When certain groups cry racist they can usually come across as hypocritical. For example, a black blogger protested black Zombies in Resident Evil 5. She later claimed that “all zombies should be white” and had no problem with the Mexican enemies of the previous game. Do you think that the problem you are protesting is something that is true of more groups than your own? Or would you not think it racist if the enemies were Chinese or Russian?
Let me assure you that we have, and will, object to the stereotyping or denigration of ANY group. We do not believe that anyone should be marginalized or defamed by stereotyping. However, it is painfully apparent that Italian Americans are the ONLY group in America where overt stereotyping is so rampant in today’s society. It is now not politically correct to use pejorative terms or stereotypes about other ethnicities, religions or races. But, on a daily basis, we find Italian American negative stereotyping and defamation in many venues. It is certainly not balanced, by any measure. I am so proud to be an American, and I am proud of my Italian Heritage. I can not ignore the unfair and continued stereotyping of our heritage and culture and I will stand up for any others who are subjected to such stereotyping. And, based on the large number of prominent Italian American organizations and advocates that joined us in our effort against Mafia II, there are many, many people that feel the same way.
Is your current stance against Mafia II something that is limited to the game itself, the games industry itself or against the wider range of entertainment media today? For example, if the untouchables or the Godfather were to come out today would you take issue with those?
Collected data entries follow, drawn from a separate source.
Compound  Symmetry  System  Method  Remark  Average outward displacement of the defect's nearest neighbors [Å]  max. displacement of host atoms [Å]
orthorhombic potassium niobate  -  v_O^0 center (site 2 of 2), -1% biaxial strain in the (100) plane, 30-atom supercell  GGA-PBEsol  -  0.093  0.137
tetragonal AlGaN2 (aluminum gallium nitride)  P-4m2  v_Al^0 center, simulation box of 32 atoms  r²SCAN  doubtful: the cell, or its vacuum, may be too small for this result  0.512  0.800
monoclinic Pt2SSeTe2  Pm  Pt_Te^0 center (site 1 of 2), simulation box of 24 atoms  rev-vdW-DF2  -  -0.088  0.551
cubic Pd-Ga compound Pd3Ga7  Im-3m  Ga_Pd^0 center, simulation box of 40 atoms  r²SCAN  -  0.095  0.188
cubic TiHfSrBaO6  F-43m  v_Ba^0 center, simulation box of 40 atoms  GGA-PBE  -  0.054  0.073
tetragonal MgCd2ZnTe4 (magnesium cadmium zinc telluride)  I-4  Mg_Zn^0 center, simulation box of 32 atoms  GGA-PBE  -  0.100  0.102
wurtzite beryllium oxide  P6_3mc  v_Be^0 center, simulation box of 36 atoms  GGA-PBEsol  -  0.167  0.173
monoclinic SnPS3  Pc  v_S^0 center (site 3 of 6), simulation box of 40 atoms  rVV10  -  -0.228  0.243
orthorhombic Ba3Al2Si2 (barium aluminum silicide)  Immm  v_Al^0 center, simulation box of 35 atoms  GGA-PBEsol  -  0.218  0.253
Cd3S2Se  P3m1  neutral Se vacancy, 24-atom cell  GGA-PBEsol  -  -0.277  0.519
monoclinic WMoSi4 (tungsten molybdenum silicide)  C2/m  v_Mo^0 center, simulation box of 36 atoms  GGA-PBEsol  -  -0.044  0.079
orthorhombic MoWSSe3  Pmn2_1  v_Se^0 center (site 3 of 3), simulation box of 24 atoms  rVV10  -  -0.058  0.070
hexagonal KSnP (potassium tin phosphide)  P6_3mc  v_Sn^0 center, simulation box of 24 atoms  r²SCAN  -  -0.113  0.152
rhombohedral Na5Cl4Br  R-3m  v_Cl^0 center (site 1 of 2), simulation box of 30 atoms  GGA-PBEsol  -  -0.001  0.004
trigonal NbTaSSe3  P3m1  v_Se^0 center (site 1 of 6), simulation box of 36 atoms  PBE+D3(BJ)  -  0.222  0.653
rhombohedral Na3K2F5 (sodium potassium fluoride)  R-3m  v_F^0 center (site 2 of 3), simulation box of 30 atoms  GGA-PBEsol  -  0.103  0.120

We have consistently fought against negative stereotyping and denigration of Italian Americans for many, many years. This has included Film, TV Shows, Advertisements, Theatrical Plays, news accounts, etc. that have stereotyped Italian Americans. Our most recent effort was our campaign against the horrendous MTV series “Jersey Shore.” After our concerted protests in the first season, as well as our success in getting 12 national advertisers to pull their advertisements from the show, I am very pleased to say that the second season does not have ANY Italian American references or stereotypes. It was a long and concerted effort but we are very pleased at the result.
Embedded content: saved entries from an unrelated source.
DFT results

LaCo12B6 in R-3m / r2SCAN meta-GGA / plasma frequency ωp: 2.67 eV / rms band velocity at the Fermi level: 2.24 ×10⁵ m/s / λ × ρ0: 18.2 ×10⁻¹⁶ Ω m² / minimum plasma frequency: 2.38 eV / maximum plasma frequency: 2.81 eV / figure of merit ρλ along the optimal transport axis: 17.9 ×10⁻¹⁶ Ω m²
C12H26Br2N2O2 in P-1 / r2SCAN+rVV10 / size of the N NMR quadrupolar coupling CQ: 1.08 MHz / highest N NQR frequency: 1.05 MHz / zz component of the Br electric-field-gradient tensor in its principal axis system: -3.32 ×10²¹ V/m² / EFG asymmetry (Br): 0.71 / size of the Br NMR quadrupolar coupling CQ: 24.8 MHz / highest Br NQR frequency: 13.4 MHz
La3DyO6 in R-3 / r2SCAN meta-GGA (remark: 4f levels left out) / distance to the convex hull: 6 meV/atom / D_calc: 6.41 g cm⁻³
K2PtNpO6 in I4/mmm / r2SCAN meta-GGA / free-carrier plasma energy without interband screening: 1.32 eV / minimum principal-axis bare plasma energy ħω_p,min: 0.25 eV / fraction of incident sunlight absorbed by an opaque specimen: 74 % / T_lum (film thickness 10 nm): 62 % / mean imaginary part of the interband dielectric function from 800 to 2500 nm: 6.3
C14H28N2O6 in P-1 / r2SCAN+rVV10 shifted to the HSE06 gap / n(589 nm) at 36° from the b axis: 1.55 / n (λ = 589 nm, E at 49° to a): 1.58 / n (λ = 589 nm, E at 45° to a): 1.63
Pd3CuAl2 in P4/mmm / r2SCAN meta-GGA / bandwidth of hyperbolic dispersion: 0.00 eV / mean imaginary part of the interband dielectric function from 800 to 2500 nm: 22
MnF4 in P42/mnm / r2SCAN+U+rVV10 / ⟨μ_spin(Mn)⟩ including induced moments: 3 μ_B
NdOBr in P4/nmm / r2SCAN meta-GGA / shear modulus μ: 23.3 GPa / E: 55.7 GPa / Poisson coefficient: 0.19 / D_calc: 6.05 g cm⁻³ / modulus of hydrostatic compression: 12.2 GPa / universal anisotropy factor AU: 9.1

If your protest is at games in particular why would you say that is? Does the perceived intended age of video games have anything to do with it?
Our protest is not at games specifically, as we are consistent in protesting stereotyping, denigration and discrimination wherever we find it. However, what does concern us greatly is that a video game WILL be played by young people, including teens and pre -teens – regardless of the “M” rating (which probably makes it more enticing for young people to want to play it!). This means that a whole new generation will be exposed, for hours-and-hours and days-and-days, to the perception that it is ONLY Italian Americans who were murderous thugs and criminals in organized crime. This is not an appropriate perception that should be implanted into the subconscious psyche of young people.
You protested the launch; do you have any plans for the game next?
Do you plan to end your protest with Mafia II?
Absolutely not! Until the unfair and widespread negative stereotyping and denigration of Italian Americans ends, we will diligently campaign against any attack on our heritage and culture.